Throttle and Stillness
“Freedom doesn’t always mean going far — sometimes it just means going forward.”
Throttle and Stillness
“Freedom doesn’t always mean going far — sometimes it just means going forward.”
The air smelled like salt and green — that perfect mix of sea breeze and cut grass that makes you want to breathe deeper than usual. The engine beneath me trembled like a restless heartbeat, a soft growl waiting for permission. The horizon stretched wide open, the ocean glinting like someone had spilled a bucket of light across it.
There’s a quiet that comes with being on a motorcycle that cars will never know. You feel everything.

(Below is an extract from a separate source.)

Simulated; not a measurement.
{"formula": "Cu4ZnS4", "space_group": "I-42m", "property": "plasma frequency and Fermi velocity", "method": {"name": "r²SCAN", "program": "The DFT code and BoltzTraP2 26.3.1", "known_error": "In our tests on 28 metals, its plasma frequencies missed the measured ones by 13% in the median and were mostly too high, most of all in the magnets Fe and FeSn, at 1.7 and 2.6 times the measured."}, "notes": ["BoltzTraP2 interpolated the bands from 153 irreducible k-points. The sums over the Fermi surface are at 300 K, without spin–orbit coupling. The plasma frequency is Drude's, unscreened. All electrons are taken to have one mean free path λ, which isn't calculated. Correlations that make electrons heavier are left out."], "values": {"plasma_frequency_eV": 4.11, "rms_fermi_velocity_1e5_m_per_s": 4.48, "resistivity_times_mean_free_path_1e-16_ohm_m2": 14.0, "lowest_plasma_frequency_eV": 4.08, "highest_plasma_frequency_eV": 4.13, "resistivity_times_mean_free_path_along_best_axis_1e-16_ohm_m2": 13.8, "resistivity_times_mean_free_path_along_worst_axis_1e-16_ohm_m2": 14.3}, "structure": {"cell": {"a": 5.329, "c": 10.676}, "sites": [["Cu", "4c", 0, 0.5, 0], ["Cu", "4e", 0, 0, 0.2477], ["Zn", "2a", 0, 0, 0], ["S", "8i", 0.2446, 0.2446, 0.3727]], "relaxed_in": "r²SCAN", "starting_structure": "a calculated one from the Alexandria database"}, "ground_state": {"method": "r²SCAN", "program": "dft", "energy_above_hull_meV_per_atom": 96, "magnetic_order": "none"}, "notes_on_the_results": {"notes": ["The plasma frequency is 4.13 eV in the ab plane and 4.08 along c, with a root mean square of 4.11. On their own k-mesh, these sums have 0.54 states per eV and atom at the Fermi level.", "The resistivity times λ is 13.8 × 10⁻¹⁶ Ω m² in the ab plane and 14.3 along c, with a harmonic mean of 14.0."]}, "run_times": {"this_property": ["r²SCAN single point with band energies (9 atoms, 288 k-points, bands at 50 k-points): 16 s on 4 vCPUs (AMD EPYC).", "r²SCAN single point with band energies, 2 runs (9 atoms, 288 k-points): 14 s (bands at 320 k-points) and 15 s (bands at 153 k-points) on 16 vCPUs (AMD EPYC).", "BoltzTraP2, band interpolation and Boltzmann transport, 2 runs (9 atoms, 6 bands): 6 s (50 irreducible k-points) and 6 s (153 irreducible k-points) on 4 vCPUs (AMD EPYC).", "Together these used 9.6 vCPU-minutes."]}}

The vibration through your knees, the smell of the dirt road, the way wind wraps itself around your chest and reminds you that you’re temporary — beautifully, wildly temporary.
I’d been at that house all morning — the one perched like a secret above the shoreline. Coffee in hand, thoughts in pieces. The kind of morning where you start to wonder what comes next. You can’t think your way out of those moods. You have to move through them. So I kicked the starter, felt the spark catch, and let the road (or what counted for one) decide what kind of day it would be.
As I rode down toward the edge of the bluff, the world turned into sound and rhythm — tires biting grass, gears clicking into harmony, wind roaring against my ears like applause. The taste of salt hung in the air. Every inhale felt like a reset button.
I remembered something a friend once said: “Speed doesn’t make you free. Trust does.” And it hit me — the throttle isn’t what gives you peace; it’s the surrender. The willingness to lean into motion, to stop bracing for balance, to let the world hold you up for a while.
When I stopped halfway down the hill and looked back, the house stood quiet — small now, almost shy against the vast sky. The engine ticked softly as it cooled, that metallic whisper that sounds like gratitude.
The wind picked up, carrying with it the faint scent of the ocean again — briny, raw, alive. I smiled, thinking how funny it is that sometimes you have to get moving just to remember how to be still.